Will India Achieve a 7% GDP Growth by 2025?
Synopsis
Key Takeaways
- Projected GDP Growth: 7% in 2025 and 6.4% in 2026.
- Leadership in Emerging Markets: India is set to lead growth in the Asia Pacific region.
- Stable Economic Outlook: Moody's maintains a stable outlook for India's economy.
- Impact of US Tariffs: Limited immediate impact, potential long-term constraints.
- Fiscal Challenges: High debt burden remains a concern despite growth.
New Delhi, Nov 28 (NationPress) As India approaches its Q2 GDP figures due to be released on Friday, Moody's Ratings has forecast that the nation is set to achieve a 7 percent GDP growth in 2025, followed by 6.4 percent in 2026, fueled by robust domestic growth and economic resilience in the face of global challenges.

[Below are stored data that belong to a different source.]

Approximate values from a learned model for known or invented materials:

ML-r2SCAN+rVV10 run on Sr4S11WTe16 [#139], (100) slab finished: γ_surf = 0.28 J m-2
ML-r2SCAN meta-GGA run on La3CrAs5 [#193], (11-20) slab finished: γ_surf = 0.80 J m-2
ML-r2SCAN meta-GGA run on Sr3Co9Ni14P6Pd3 [#69], (010) slab finished: γ_surf = 1.48 J m-2
ML-r2SCAN+U run on neodymium orthovanadate [#13], (010) slab finished: γ_surf = 0.69 J m-2
ML-r2SCAN+rVV10 run on Rb2Mg3S4 [Ibam], (110) surface finished: γ_surf = 0.55 J m-2
ML-r2SCAN+rVV10 run on Na6AgCa2 [#12], (001) slab finished: γ_surf = 0.31 J m-2
ML-r2SCAN meta-GGA run on Ba3BP3 [P63/m], (11-20) surface finished: γ_surf = 0.49 J m-2
ML-r2SCAN+rVV10 run on Sr2AgSbO6 [P21/m], (12-1) surface finished: γ_surf = 1.13 J m-2
ML-r2SCAN meta-GGA run on BaPbAl4O8 [Pmn21], (010) surface finished: γ_surf = 1.23 J m-2
ML-r2SCAN+rVV10 run on In4Sn2GeSe5 [R3m], (0001) surface finished: γ_surf = 0.20 J m-2
ML-r2SCAN meta-GGA run on Fe2PdCu [#99], (210) slab finished: γ_surf = 2.01 J m-2
ML-r2SCAN meta-GGA run on Ra2Al2Si2O8Te [#148], (10-11) slab finished: γ_surf = 0.86 J m-2
ML-r2SCAN meta-GGA run on LaGeAs [#62], (210) slab finished: γ_surf = 0.70 J m-2
ML-r2SCAN meta-GGA run on BaCo6Ge2 [#123], (112) slab finished: γ_surf = 1.23 J m-2
ML-r2SCAN meta-GGA run on Rh5SnAs [P4/mmm], (101) surface finished: γ_surf = 1.72 J m-2
ML-r2SCAN meta-GGA run on Ta6Ir3Mo [#11], (001) slab finished: γ_surf = 2.77 J m-2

The country is anticipated to spearhead growth among emerging markets as well as within the Asia Pacific (APAC) region, according to insights from the global rating agency. "India is projected to be at the forefront of growth among emerging markets and throughout the region, with GDP anticipated to grow by 7 percent in 2025 and 6.4 percent in 2026," stated Moody's Ratings in their report.
Average GDP growth for the APAC region is estimated to remain stable at 3.4 percent in 2026, in contrast to an expected growth rate of 3.6 percent in 2025.
Moody's also noted that emerging markets will be the driving force behind GDP growth in the region, with an average growth rate of 5.6 percent.
In September, Moody's reaffirmed India's long-term local and foreign-currency issuer ratings, maintaining the local-currency senior unsecured rating at Baa3. The agency also confirmed its outlook for India as stable.
According to Moody’s, the affirmation of ratings and stable outlook underscores their belief that India's existing credit strengths—such as its large, rapidly growing economy, solid external position, and reliable domestic financing for ongoing fiscal deficits—will be upheld.
While the US has imposed high tariffs on India, Moody's suggested that the immediate adverse impacts on India's economic growth will be limited. However, they cautioned that this could hinder medium to long-term growth by obstructing India’s aspirations to cultivate a higher value-added export manufacturing sector.
India's credit strength is tempered by persistent fiscal weaknesses. Despite strong GDP growth and gradual fiscal consolidation, the government's high debt burden is likely to decline only slowly. Recent fiscal measures aimed at bolstering private consumption could further deplete the government's revenue base, as per the agency's analysis.